Mexico uses PSCs in first Round One step

Dec. 19, 2014
Mexico is offering production-sharing contracts to companies incorporated in the country for exploration of 14 shallow-water areas in Round One bidding for oil and gas opportunities.

Mexico is offering production-sharing contracts to companies incorporated in the country for exploration of 14 shallow-water areas in Round One bidding for oil and gas opportunities (OGJ Online, Nov. 10, 2014).

The law firm Mayer Brown reports PSCs with 3-5-year exploration terms will be awarded “pursuant to economic criteria contained in the bidders’ proposals, based on a weighted formula that includes consideration of the share of operating profits offered to the state and a multiplier of the minimum investment commitment per contract area.”

Companies from outside Mexico may participate in all phases of bidding.

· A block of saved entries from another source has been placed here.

Computed values

Crystal	Space group	Case	Theory	Remark	Result
HfRuGe	P-62m	crystal structure from r2SCAN	r2SCAN+SOC	-	ρ₀λ product along a (constant mean free path approximation) 56.6 ×10⁻¹⁶ Ω m²; ρλ along the c axis at constant λ 7.13 ×10⁻¹⁶ Ω m²; ρ×λ figure of merit (constant mean free path, from the isotropic average of the conductivity tensor) 17.1 ×10⁻¹⁶ Ω m²
La3Ge3Cl2	C2/m	r2SCAN-relaxed structure, b < c < a	PBEsol	without dispersion, so weakly bound layers or chains may lie too far apart	ρ×λ figure of merit (constant mean free path, from the isotropic average of the conductivity tensor) 52.6 ×10⁻¹⁶ Ω m²
CaNiIn4	Cmcm	r2SCAN structure, axes a < c < b	r2SCAN+SOC	-	ρ₀λ product along a (constant mean free path approximation) 12.4 ×10⁻¹⁶ Ω m²; (ρ₀λ)_b, constant mean free path 22.1 ×10⁻¹⁶ Ω m²; ρλ along the c axis at constant λ 17.4 ×10⁻¹⁶ Ω m²; ρ×λ figure of merit (constant mean free path, from the isotropic average of the conductivity tensor) 16.3 ×10⁻¹⁶ Ω m²
LuPdGa2	Cmcm	after r2SCAN structural relaxation, unit cell with a < c < b	LAK	-	ρ₀λ product along a (constant mean free path approximation) 13.5 ×10⁻¹⁶ Ω m²; (ρ₀λ)_b, constant mean free path 17.4 ×10⁻¹⁶ Ω m²; ρλ along the c axis at constant λ 15.5 ×10⁻¹⁶ Ω m²; ρ×λ figure of merit (constant mean free path, from the isotropic average of the conductivity tensor) 15.3 ×10⁻¹⁶ Ω m²
ScCd3	P6_3/mmc	crystal structure from r2SCAN	r2SCAN	-	ρ₀λ product along a (constant mean free path approximation) 15.0 ×10⁻¹⁶ Ω m²; ρλ along the c axis at constant λ 13.1 ×10⁻¹⁶ Ω m²; ρ×λ figure of merit (constant mean free path, from the isotropic average of the conductivity tensor) 14.3 ×10⁻¹⁶ Ω m²
fluorite-type lutetium dihydride	-	crystal structure from r2SCAN	HSE06	-	product of bulk resistivity and electron mean free path, ρ₀λ, for constant mean free path 13.9 ×10⁻¹⁶ Ω m²
YCu4In	F-43m	crystal structure from r2SCAN	PBEsol	its Fermi surface is small, so slight doping could change this greatly	product of bulk resistivity and electron mean free path, ρ₀λ, for constant mean free path 181 ×10⁻¹⁶ Ω m²
LuPdIn	P-62m	crystal structure from r2SCAN	LAK	-	ρ₀λ product along a (constant mean free path approximation) 23.5 ×10⁻¹⁶ Ω m²; ρλ along the c axis at constant λ 9.21 ×10⁻¹⁶ Ω m²; ρ×λ figure of merit (constant mean free path, from the isotropic average of the conductivity tensor) 15.5 ×10⁻¹⁶ Ω m²
LaCoGe3	I4mm	crystal structure from r2SCAN	PBEsol	-	ρ₀λ product along a (constant mean free path approximation) 21.9 ×10⁻¹⁶ Ω m²; ρλ along the c axis at constant λ 18.3 ×10⁻¹⁶ Ω m²; ρ×λ figure of merit (constant mean free path, from the isotropic average of the conductivity tensor) 20.5 ×10⁻¹⁶ Ω m²
CrB-type vanadium monoboride	-	-	TASK	not checked against measurements	ρ₀λ product along a (constant mean free path approximation) 18.1 ×10⁻¹⁶ Ω m²; (ρ₀λ)_b, constant mean free path 12.0 ×10⁻¹⁶ Ω m²; ρλ along the c axis at constant λ 11.8 ×10⁻¹⁶ Ω m²; direction-averaged ρ₀λ product (constant mean free path approximation) 13.5 ×10⁻¹⁶ Ω m²
Mn5Si3-type Y5Si3	-	crystal structure from r2SCAN	HSE06	-	ρ₀λ product along a (constant mean free path approximation) 48.9 ×10⁻¹⁶ Ω m²; ρλ along the c axis at constant λ 33.1 ×10⁻¹⁶ Ω m²; ρ×λ figure of merit (constant mean free path, from the isotropic average of the conductivity tensor) 42.2 ×10⁻¹⁶ Ω m²
YRu2Ge2	I4/mmm	crystal structure from r2SCAN	LAK	-	ρ₀λ product along a (constant mean free path approximation) 18.5 ×10⁻¹⁶ Ω m²; ρλ along the c axis at constant λ 10.6 ×10⁻¹⁶ Ω m²; ρ×λ figure of merit (constant mean free path, from the isotropic average of the conductivity tensor) 14.8 ×10⁻¹⁶ Ω m²
Cu3Au-type VIr3	-	crystal structure from r2SCAN	HSE06	-	product of bulk resistivity and electron mean free path, ρ₀λ, for constant mean free path 11.4 ×10⁻¹⁶ Ω m²
Y4PdGa12	Im-3m	crystal structure from r2SCAN	PBEsol	-	product of bulk resistivity and electron mean free path, ρ₀λ, for constant mean free path 26.7 ×10⁻¹⁶ Ω m²
SrPdIn2	Cmcm	r2SCAN structure, axes a < c < b	HSE06	-	ρ₀λ product along a (constant mean free path approximation) 20.2 ×10⁻¹⁶ Ω m²; (ρ₀λ)_b, constant mean free path 21.9 ×10⁻¹⁶ Ω m²; ρλ along the c axis at constant λ 14.9 ×10⁻¹⁶ Ω m²; ρ×λ figure of merit (constant mean free path, from the isotropic average of the conductivity tensor) 18.5 ×10⁻¹⁶ Ω m²
NbNiGe	Pnma	structure optimized with r2SCAN, axes chosen so that c > a > b	LAK	-	ρ₀λ product along a (constant mean free path approximation) 13.6 ×10⁻¹⁶ Ω m²; (ρ₀λ)_b, constant mean free path 29.7 ×10⁻¹⁶ Ω m²; ρλ along the c axis at constant λ 21.1 ×10⁻¹⁶ Ω m²; ρ×λ figure of merit (constant mean free path, from the isotropic average of the conductivity tensor) 19.4 ×10⁻¹⁶ Ω m²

The government’s National Hydrocarbons Commission (CNH), however, may execute exploration and production contracts only with commercial entities incorporated in Mexico.

Pemex, the national oil company, is authorized to bid by itself or in association with other operators under the same bidding terms.

The bidding invitation for exploration of the 14 shallow-water areas is the first step in Round One.

The Ministry of Energy’s tentative schedule for subsequent 2015 steps in the round is for bidding invitations in January for shallow-water production, in February for onshore, in March for the Chicontepec basin and unconventional, and in April for deep water.